It must be acknowledged, however, that the idea of Lavoisier and Laplace was rather vague and even inexact on one important point. They admitted it to be evident that “all variations of heat, whether real or apparent, undergone by a bodily system when changing its state, are produced in inverse order when the system passes back to its original state.” This phrase is the very denial of equivalence where these changes of state are accompanied by external work.
Laplace, moreover, himself became later a very convinced partisan of the hypothesis of the material nature of caloric, and his immense authority, so fortunate in other respects for the development of science, was certainly in this case the cause of the retardation of progress.
The names of Young, Rumford, Davy, are often quoted among those physicists who, at the commencement of the nineteenth century, caught sight of the new truths as to the nature of heat. To these names is very properly added that of Sadi Carnot. A note found among his papers unquestionably proves that, before 1830, ideas had occurred to him from which it resulted that in producing work an equivalent amount of heat was destroyed. But the year 1842 is particularly memorable in the history of science as the year in which Jules Robert Mayer succeeded, by an entirely personal effort, in really enunciating the principle of the conservation of energy. Chemists recall with just pride that the Remarques sur les forces de la nature animee, contemptuously rejected by all the journals of physics, were received and published in the Annalen of Liebig. We ought never to forget this example, which shows with what difficulty a new idea contrary to the classic theories of the period succeeds in coming to the front; but extenuating circumstances may be urged on behalf of the physicists.

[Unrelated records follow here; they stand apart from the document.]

Computed values

PET-MAD-S 1.6 (machine-learned potential) run on K2Li4PSb (Pmm2) finished: softest optical mode frequency at q = 0 (negative if unstable) = 73.93 cm-1
M06-SX run on orthorhombic ordered AgAuTe₀.₅Se₀.₅ (#35) finished: computed bandgap energy = 0.68 eV
LAK run on orthorhombic ordered Ga₀.₂₅Al₀.₇₅As₀.₂₅P₀.₅Sb₀.₂₅ (#38) (remark: doubtful: the cell isn't fully relaxed) finished: average volume per atom = 23.8 Å³ per atom
r2SCAN+D3(BJ) run on zinc-blende BP (F-43m) finished: computed smallest direct gap = 3.618 eV [observed: BP (F-43m): smallest direct gap = 4.25 eV (film, photo- and electroreflectance)]
DFT-HSE06 run on B3AlN3As (Amm2), at 1.5 GPa finished: softest optical mode frequency at q = 0 (negative if unstable) = -153.6 cm-1
DFT-r2SCAN run on AgBSSe (I212121) finished: static εr = 10.2
DFT-PBEsol run on orthorhombic TaTi₂W₂Mo (#38) finished: DOS within ~0.2 eV of EF = 1.067 states/eV per atom, GH = 77.66 GPa, Hill-averaged Young's modulus = 207.9 GPa, Drude ħω_p (rms average over x, y and z) = 5.709 eV, ρ × λ (directional average) = 7.206 10⁻¹⁶ Ω m², ν_VRH = 0.339
DFT-PBEsol run on Y2CuGe (Amm2) (remark: without LO-TO splitting) finished: highest optical phonon frequency at Γ = 205 cm-1
r2SCAN+rVV10 run on ScHBrI (P63mc) finished: average volume per atom = 21.5 Å³ per atom
DFT-PBEsol run on rhombohedral FrLuSe₂ (#166) finished: effective mass of electrons = 0.40 mₑ
DFT-HSE06 run on rhombohedral Zr₂RuCo₃ (#166) (remark: doubtful: the cells may be in different spin or electronic states, so their differences needn't come from the stated change) finished: DOS within ~0.2 eV of EF = 0.641 states/eV per atom
r2SCANh run on trigonal GaB₂P₃ (#156) finished: average volume per atom = 14.2 Å³ per atom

DFT results

compound	space group	case	method	remark	result
monoclinic HfO2	P21/c	Ir on Hf's site, net spin 0 μB at charge +1 and 1 μB at charge 0	r²SCAN	the spin is unsure; a lower electronic state was found; the host also self-traps holes; such energies were too low in their lab check	vertical photoionization energy (hole release from charge +1) 2.38 eV
β-Si3N4	P63/m	interstitial Fe, net spin 2 μB at charge -2 and 1 μB at charge -3	DD-r²SCAN	the same atoms are lower as another defect; may be a broken-symmetry spin state; such values missed their lab check	vertical photoionization energy (electron release from charge -3) 1.49 eV; vertical emission energy if radiative (hole capture at charge -3) 5.47 eV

Computed values

DFT (r2SCAN) run on CsCu2F7 (C2/c) finished: volume per atom = 15.4 Å^3/atom
DFT (r2SCAN) run on Sc2MgRu (P4/mmm) finished: 3d orbital population per Sc atom (occupied states) = 1.9, occupied Sc 3d band center relative to the Fermi level = -1.80 eV, 4d orbital population per Ru atom (occupied states) = 7.5, occupied Ru 4d band center relative to the Fermi level = -2.26 eV
DFT (r2SCAN) run on BaAsTeO6 (P312) finished: average net Bader charge per Ba atom = 1.71 e, average net Bader charge per As atom = 2.82 e, average net Bader charge per Te atom = 2.77 e, average net Bader charge per O atom = -1.22 e
DFT (r2SCAN) run on V2P (P-62m) finished: mean Bader atomic volume of vanadium = 10.2 Å3, mean Bader atomic volume of phosphorus = 17.0 Å3
DFT (r2SCAN) run on HfTi5Pd6 (Cmmm) finished: shortest Ti–Ti distance = 2.71 angstrom, d_NN(Ti–Pd) = 2.74 angstrom, d_NN(Hf–Pd) = 2.81 angstrom
r²SCAN shifted to the HSE06 gap run on Nd2HfS5 (Pnma) finished: RI (long-wavelength limit) = 2.77, electronic dielectric constant = 7.68, n(589 nm) = 3.00, Δn (long-wavelength limit) = 0.071, refractive-index anisotropy at 589 nm = 0.103, lowest photon energy with direct absorption coefficient α_dir ≥ 1 μm⁻¹ = 2.50 eV
r²SCAN+rVV10 run on La3AsS2 (Immm) finished: CIELAB lightness L* = 47, a* value = -12, CIELAB b* = -14, C* (CIELAB color) = 18
r²SCAN+rVV10 run on Nb3ICl7 (P3m1) finished: formation enthalpy = -1.52 eV atom⁻¹
DFT (r2SCAN) run on Y2Pt4Al3Ge (P-4m2) finished: formation enthalpy = -1.15 eV atom⁻¹
r²SCAN+rVV10 run on Sr4BiAsO (I4mm) finished: B/G ratio = 1.47, v_l = 4.03 km s⁻¹, shear wave velocity = 2.41 km s⁻¹, average sound velocity = 2.67 km s⁻¹, Debye temperature = 257 K, lower limit of lattice thermal conductivity = 0.52 W/m-K
r²SCAN+rVV10 run on AuSnF6 (P-1) finished: computed band gap = 1.53 eV
DFT (r2SCAN) run on NaCaRhH6 (F-43m) finished: sodium electric field gradient (V_zz) = 0.00 ×10²¹ V/m², calcium electric field gradient (V_zz) = 0.00 ×10²¹ V/m², rhodium electric field gradient (V_zz) = 0.00 ×10²¹ V/m², hydrogen electric field gradient (V_zz) = 1.00 ×10²¹ V/m², η_Q(H) = 0.16, modulus of the hydrogen nuclear quadrupole coupling e²Qq/h = 0.069 MHz
r²SCAN with spin–orbit coupling run on MgGeP2 (I-42d) finished: energy separation of the spin-split valence bands = 0.00 meV, CB spin splitting = 0.00 meV, conduction-band spin-splitting coefficient α = 0.05 eV Å
r²SCAN+rVV10 run on Y8Ge3TeSe4 (R-3m) finished: unscreened free-electron (Drude) plasma energy = 3.55 eV, energy of the lowest-lying plasmon = 16.07 eV, fraction of incident sunlight absorbed by an opaque specimen = 62 %, luminous transmittance T_lum for a 10 nm thin film = 45 %, spectral width of the hyperbolic regime = 0.00 eV, mean interband ε″ (800–2500 nm) = 4.6
DFT (r2SCAN) run on NaAuS2 (P21/c) finished: d_NN(Au–S) = 2.35 angstrom, d_NN(Na–S) = 2.84 angstrom
DFT (r2SCAN) run on urusovite (CuAlO(AsO4)) finished: mean-field estimate of the ordering temperature = 95 K, Weiss temperature = -82 K, spin wave (SW) bandwidth W_SW = 23 meV, highest magnon speed = 8.0 km s⁻¹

Robert Mayer had a rather insufficient mathematical education, and his Memoirs, the Remarques, as well as the ulterior publications, Memoire sur le mouvement organique et la nutrition and the Materiaux pour la dynamique du ciel, contain, side by side with very profound ideas, evident errors in mechanics. Thus it often happens that discoveries put forward in a somewhat vague manner by adventurous minds not overburdened by the heavy baggage of scientific erudition, who audaciously press forward in advance of their time, fall into quite intelligible oblivion until rediscovered, clarified, and put into shape by slower but surer seekers. This was the case with the ideas of Mayer. They were not understood at first sight, not only on account of their originality, but also because they were couched in incorrect language.